Brief:
Copy each of the following entries back without change.

Collected data

YMn₂GaC (Cmcm) by DFT-r2SCAN => EFG tensor eigenvalue V_zz for Ga -4.68 ×10²¹ V/m², Ga quadrupolar asymmetry parameter η_Q 0.70, Ga quadrupolar coupling magnitude 19.3 MHz, highest Ga NQR frequency 10.4 MHz, EFG tensor eigenvalue V_zz for C -2.86 ×10²¹ V/m², C quadrupolar asymmetry parameter η_Q 0.49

DFT results

Crystal	Space group	Method	Volume [Å³ per atom]	expt.
ZrTi5C6	C2/m, #12	r2SCAN	10.7	-
YFePdSi2	I-4m2, #119	r2SCAN	16.3	-
Sr2Cu(BO3)2	C2/m, #12	r2SCAN	11.9	Sr2Cu(BO3)2 (P21/c): volume = 12.26 Å³/atom (diffraction)
Be2FeF6	C2/c	r2SCAN+U	11.5	-
CaAg2	P6/mmm, #191	r2SCAN	23.3	CaAg2 (Imma): volume = 23.05 Å³/atom (diffraction)
Rb3Pb2USe6	C2/m, #12	r2SCAN+rVV10	32.1	-
Zr6Fe7	R-3m, #166	r2SCAN	16.4	-
Ac3Ga5SnO14	P321, #150	r2SCAN	14.0	-
La2Pt2Au	P4/mbm	r2SCAN	23.9	-
La2Ag2Ti3O10	I4/mmm, #139	r2SCAN	12.5	volume = 12.43 Å³/atom (diffraction)
ScFeRu	Imma, #74	r2SCAN	15.6	-
KBeScF6	P21/m, #11	r2SCAN	11.8	-
HfTiPd2Cu2In2	P-4m2, #115	r2SCAN	16.3	-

Worked solution:
YMn₂GaC (Cmcm) by DFT-r2SCAN => EFG tensor eigenvalue V_zz for Ga -4.68 ×10²¹ V/m², Ga quadrupolar asymmetry parameter η_Q 0.70, Ga quadrupolar coupling magnitude 19.3 MHz, highest Ga NQR frequency 10.4 MHz, EFG tensor eigenvalue V_zz for C -2.86 ×10²¹ V/m², C quadrupolar asymmetry parameter η_Q 0.49

DFT results

Crystal	Space group	Method	Volume [Å³ per atom]	expt.
ZrTi5C6	C2/m, #12	r2SCAN	10.7	-
YFePdSi2	I-4m2, #119	r2SCAN	16.3	-
Sr2Cu(BO3)2	C2/m, #12	r2SCAN	11.9	Sr2Cu(BO3)2 (P21/c): volume = 12.26 Å³/atom (diffraction)
Be2FeF6	C2/c	r2SCAN+U	11.5	-
CaAg2	P6/mmm, #191	r2SCAN	23.3	CaAg2 (Imma): volume = 23.05 Å³/atom (diffraction)
Rb3Pb2USe6	C2/m, #12	r2SCAN+rVV10	32.1	-
Zr6Fe7	R-3m, #166	r2SCAN	16.4	-
Ac3Ga5SnO14	P321, #150	r2SCAN	14.0	-
La2Pt2Au	P4/mbm	r2SCAN	23.9	-
La2Ag2Ti3O10	I4/mmm, #139	r2SCAN	12.5	volume = 12.43 Å³/atom (diffraction)
ScFeRu	Imma, #74	r2SCAN	15.6	-
KBeScF6	P21/m, #11	r2SCAN	11.8	-
HfTiPd2Cu2In2	P-4m2, #115	r2SCAN	16.3	-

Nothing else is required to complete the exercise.